Lab 7: A Better Web Surfer

Last week's web crawler was not particularly efficient. This week, we'll harness the power of Java's multithreaded architecture to make multiple queries in parallel. For a brief introduction to multithreaded programming in java (a very complex topic), go here. Most importantly, read this sub-section.

Program to write

This week, you have to extend and modify your program from last week:

Implement a class called URLPool whose instances store a list of all URLs to be searched, along with the relative "level" of each of those URLs (also known as a "search depth"). The first URL you search will be at search depth 0, URLs found on that page will be search depth 1, etc. You should store URLs and their search depth together as instances of a class called URLDepthPair like you did last week. We recommend you use a Vector to store the items.
There should be a way for the user of the URLPool class to extract a URL and its search depth from the list and have it removed from the list simultaneously. There should also be a way to insert another URL with an associated search depth into the pool. None of these methods should gratuitously expose the underlying storage implementation.
This time around, create a Crawler class which implements Runnable and holds a reference to one of your URLPool objects described above. The crawler's job should be to:
1. Wait until a (URL, search depth) pair is available in the pool,
2. remove it from the pool,
3. write it to System.out (both the URL and the depth),
4. if the search depth is >= a maximum search depth you specify, go back to #1; otherwise,
5. crawl the URL and place all new-found URLs in the pool with a search depth one more than the search depth of the original pair, and
6. go back to #1.
Continue until there are no more (URL, depth) pairs in the pool to crawl.
Since your crawler will pull URLs from a pool and crawl them in the background, you should accept a third command-line parameter indicating the number of crawlers to spawn. Create all of these crawlers, point them at your URL pool, and seed the pool with the passed-in base URL and the search depth 0. Note that there will be a separate thread for each crawler. When all the crawlers have finished (i.e. when there are no more (URL, depth) pairs in the pool to crawl), there must be a way to shut down all the crawler threads and exit gracefully.
Make sure to synchronize your URL pool object at any and all critical points, since it must now be thread-safe.
Don't have your crawlers continuously poll the URL pool for another URL when it is empty. Instead, have them wait() and have your other crawlers always notifyAll() whenever they add another URL to the pool.

Design advice

You can re-use big hunks of your code from last week with little modification. The URLDepthPair class probably won't need to be modified at all (although feel free to do so if you can make it better). Most of your Crawler class can also be re-used.
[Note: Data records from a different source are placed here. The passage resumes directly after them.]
Properties predicted by machine learning for materials that may not exist (not calculations).

formula & symmetry & theory & result \\
\hline
orthorhombic ZrVCr₁₄FeSn₃ & Cmmm, #65 & ML-r²SCAN & spin polarization at the Fermi level 0 % \\
orthorhombic Pa₂NiB₁₀ (protactinium nickel boride) & Pbam, #55 & ML-r²SCAN & light transmittance τv of a 10 nm layer 32.0 % \\
monoclinic Ni₂RhSe₆ (nickel rhodium selenide) & C2/m, #12 & ML-r2SCAN+rVV10 & −ε′/ε″ (633 nm) 0.14 \\
monoclinic intermetallic Co₆NiGa₂ & P2/m, #10 & ML-r²SCAN & ωp,max 5.50 eV \\
orthorhombic AcGaS₃ (actinium gallium sulfide) & Ama2, #40 & ML-r2SCAN+rVV10 shifted to the HSE06 gap & long-wavelength limit of the optical refractive index n∞ 2.30 \\
monoclinic MgZnS₂ (magnesium zinc sulfide) & Cm, #8 & ML-r2SCAN+SOC & VB spin splitting 0.00 meV \\
orthorhombic Sr₂MnSb₂ (strontium manganese antimonide) & Cmc2₁, #36 & ML-r2SCAN+rVV10 & valence-band separation Ev1 − Ev2 0.010 eV \\
Zn15Co5Pd4Pt6 & C2/m & ML-r²SCAN & elastic stiffness constant C44 74.0 GPa \\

Task: estimate the ML-hybrid DFT (HSE06) result for BeCr4N2Se (#29).
Answer: estimated band gap 0.1 eV

Task: estimate the ML-hybrid DFT (HSE06) result for C14H8Te2 (#14).
Answer: estimated band gap 2.9 eV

However, now your Crawler class has to be Runnable, but it doesn't have to take care of storing URLDepthPairs, so it will have to be modified accordingly.
Use the wait()/notifyAll() pattern that we discussed in class to make sure that your URLPool class is thread-safe. You shouldn't need to have any synchronized methods or any use of wait() or notifyAll() outside of this class (do you understand why?).
The trickiest part of this lab is to figure out a way to exit the program once there are no more URLs to crawl (i.e. once the maximum search depth has been reached). When this happens, all the Crawler threads will be wait()ing at the same point in the URLPool. We recommend you have an int field in the URLPool class that counts the number of waiting threads at this point (increment it before calling wait() and decrement it after). Also, have a synchronized method that returns the count of waiting threads. When this count equals the total number of threads, it's time to exit the program. You can monitor this in the main() routine and call System.exit() to shut down the java Virtual Machine (killing all threads). It's best to have the main thread sleep for a short time between checks so as not to waste too many processor cycles.

Extra credit

Figure out a way to exit the program once all the crawling is done that does not involve using System.exit().
Instead of printing out URLs as you encounter them, save them in a "processed" Vector and add code to allow them to be retrieved after crawling is finished, much like in lab 6. Print out the URLs and their depths only after crawling is finished. This illustrates why it's important to have a mechanism for shutting down threads that doesn't depend on System.exit().
Implement a master-list of URLs that have been traversed, and avoid revisiting old links. (You may wish to use a data structure with constant-time lookups for this.)
Increase the robustness of your crawlers such that they can work with real-world sites, which do not always return fully-specified URLs in their link tags.
Add an additional, optional command line parameter to specify how long in milliseconds to wait for a page to be returned from a server. Allow this time to be a threshold for the start of page-receipt, and then support an additional maxPatience parameter indicating the point at which the socket will be ignored and closed regardless.
Go ahead and finish your Google-competitor since you did extra credit #4 from last week ;-)